[BC] Gaming the FCC process

Mark Humphrey mark3xy at gmail.com
Sat Apr 3 11:56:59 CDT 2010


That's correct.  If you know how to play the "307(b) preference" game
and can show a sufficient margin of new first or second NCE service on
paper, the point factors aren't even considered.

A friend of mine, who is very skilled at this, recently prevailed over
several other applicants in an MX group not far from here by proposing
a 15 dB front-to-back DA which will throw 7500 watts of
vertical-polarized energy (oh, and 1 watt horizontal) directly into
the south face of Blue Mountain which is only 4 miles away.  The
predicted 60 dBu contour covers more "white and gray area" on the back
side of the mountain than the other contenders for the channel, so he
won.  But the population he really hopes to serve is in the mininum of
the pattern.  I expect the multipath from this thing to be horrendous,
but it only needs to stay that way for four years.

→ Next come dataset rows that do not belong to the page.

Output of a DFT surrogate for materials that may not exist:

According to ML-r2SCAN+rVV10, (Y2O3)0.412(Ta2O5)0.269(SiO2)0.319 glass (remark: a learned potential made the glass) has a dens. of 5.86 g/cm^3.

According to ML-r2SCAN+rVV10, a-Hf0.57Zr0.31Si0.12OxNy (N/(N+O) = 0.5) (remark: a learned potential made the glass) has a dens. of 7.92 g/cm^3.

At the ML-r2SCAN+rVV10 level, amorphous Ta67Ca23Te10 oxide (remark: a learned potential made the glass) shows a dens. of 6.74 g/cm^3.

According to ML-r2SCAN+rVV10, (SiO2)0.646(B2O3)0.22(HfO2)0.134 glass (remark: a learned potential made the glass) has a dens. of 2.78 g/cm^3.

At the ML-r2SCAN+rVV10 level, (P2O5)0.515(WO3)0.485 glass (remark: a learned potential made the glass) shows a dens. of 3.79 g/cm^3.

At the ML-r2SCAN+rVV10 level, amorphous Ge53Si9As5Te33 (remark: a learned potential made the glass) shows a dens. of 5.17 g/cm^3.

At the ML-r2SCAN+rVV10 level, (SiO2)0.701(Sc2O3)0.156(B2O3)0.143 glass (remark: a learned potential made the glass) shows a dens. of 2.51 g/cm^3.

According to ML-r2SCAN+rVV10, (TeO2)0.56(SiO2)0.39(TiO2)0.05 glass (remark: a learned potential made the glass) has a dens. of 4.36 g/cm^3.

According to ML-r2SCAN, amorphous Ti48Zr34Fe18 (remark: a learned potential made the glass) has a dens. of 5.86 g/cm^3.

According to ML-r2SCAN, W51Co33B16 glass (remark: a learned potential made the glass) has a dens. of 15.18 g/cm^3.

At the ML-r2SCAN level, Fe35Co27Ta13P25 glass (remark: a learned potential made the glass) shows a dens. of 9.13 g/cm^3.

According to ML-r2SCAN+rVV10, amorphous Sb50Si13S37 (remark: a learned potential made the glass) has a dens. of 4.27 g/cm^3.

According to ML-r2SCAN+rVV10, Si0.58Y0.36Al0.06O1.01N0.52 glass (remark: a learned potential made the glass) has a dens. of 3.77 g/cm^3.

At the ML-r2SCAN+rVV10 level, (SiO2)0.87(Ga2O3)0.13 glass (remark: a learned potential made the glass) shows a dens. of 2.64 g/cm^3.

According to ML-r2SCAN+rVV10, amorphous P52Si38Sr10 oxide (remark: a learned potential made the glass) has a dens. of 2.60 g/cm^3.

At the ML-r2SCAN level, Co68P24C8 glass (remark: a learned potential made the glass) shows a dens. of 7.61 g/cm^3.

According to ML-r2SCAN+rVV10, (Al2O3)0.505(Ta2O5)0.33(TiO2)0.165 glass (remark: a learned potential made the glass) has a dens. of 5.43 g/cm^3.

As Dana would say, this is *so* FCC, but if you don't take advantage
of all the legal tricks, you'll usually come out the loser.

Mark

On Sat, Apr 3, 2010 at 9:55 AM, Urban, Brian L <burban at kut.org> wrote:
> EXCEPT if you look at the CP awards coming out of the Commission from the 2007 window, you'll find that number of licenses and pending applications is the LAST thing looked at in awarding MX applications.  Most CPs are awarded long before the number of licenses becomes a factor.